After calling conductor Leonard Slatkin back for three encores, the audience began clapping rhythmically like fans at a ballgame and rose for a cheering standing ovation.

"Unbelievable," said piccolo player Jan Gippo as he left the stage of the ultramodern Philharmonie, which sits in the shadow of Cologne's majestic 13th century cathedral. "They were standing and pulsating."

"What a great reception," said E-flat clarinet player Robert Coleman. "When they clap in unison, that's the ultimate."

The orchestra's first performance on its 3 1/2-week European tour was in Frankfurt on Tuesday. From there it went to Nuremburg and Munich, and flew into Cologne on Friday afternoon.

On Sunday, it is making a quick trip out of Germany, to Vienna for a concert there. On Monday, it's back to Germany for performances in five more cities there before heading to the Netherlands, Belgium and England.

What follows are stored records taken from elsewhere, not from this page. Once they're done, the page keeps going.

Relaxed structures: Fm-3m ThN(100) on Fm-3m Cu(111)

5 cells of ThN(100) on 12 of Cu(111), with [001] along [10-1]; the film is strained by +1.7% and −2.2% in the plane and +0.5% along its normal. The learned potential PET-MAD placed the film on the substrate, for up to three pairs of terminations. DFT then relaxed up to 6 Å on each side of the interface, with the rest of the substrate held and the rest of the film rigid, and the same atoms of each slab alone.

The interface (72 Cu, 25 N and 25 Th atoms), relaxed in r2SCAN+rVV10:
122
Lattice="5.0479 0 0 -2.5239 13.1148 0 0 0 38.4" pbc="T T F"
Cu 1.262 0.724 7.647
Cu 3.787 0.724 7.647
Cu 0.001 2.909 7.647
Cu 2.524 2.909 7.647
Cu 1.262 5.095 7.647
Cu 3.787 5.095 7.647
Cu 0.001 7.281 7.647
Cu 2.524 7.281 7.647
Cu -1.261 9.467 7.647
Cu 1.262 9.467 7.647
Cu 0.001 11.653 7.647
Cu 2.524 11.653 7.647
Cu 0 1.452 9.675
Cu 2.524 1.452 9.675
Cu 1.262 3.638 9.675
Cu 3.786 3.638 9.675
Cu 0 5.823 9.675
Cu 2.524 5.823 9.675
Cu -1.262 8.009 9.675
Cu 1.262 8.009 9.675
Cu 0 10.195 9.675
Cu 2.524 10.195 9.675
Cu -1.262 12.381 9.675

Everywhere the orchestra has gone, audiences have been enthusiastic - and not just for the works of European composers. The American composers are holding their own, getting as much and often more applause than that delivered for works by Beethoven and Berlioz and Strauss.

And because the audiences don't often get them from European orchestras, they beam when the Symphony gives them an encore.

One of the more radiant encores is Leonard Bernstein's "Promenade," with its lilting clarinet solo by George Silfies. Listeners light up with smiles when they hear it, and then they cheer.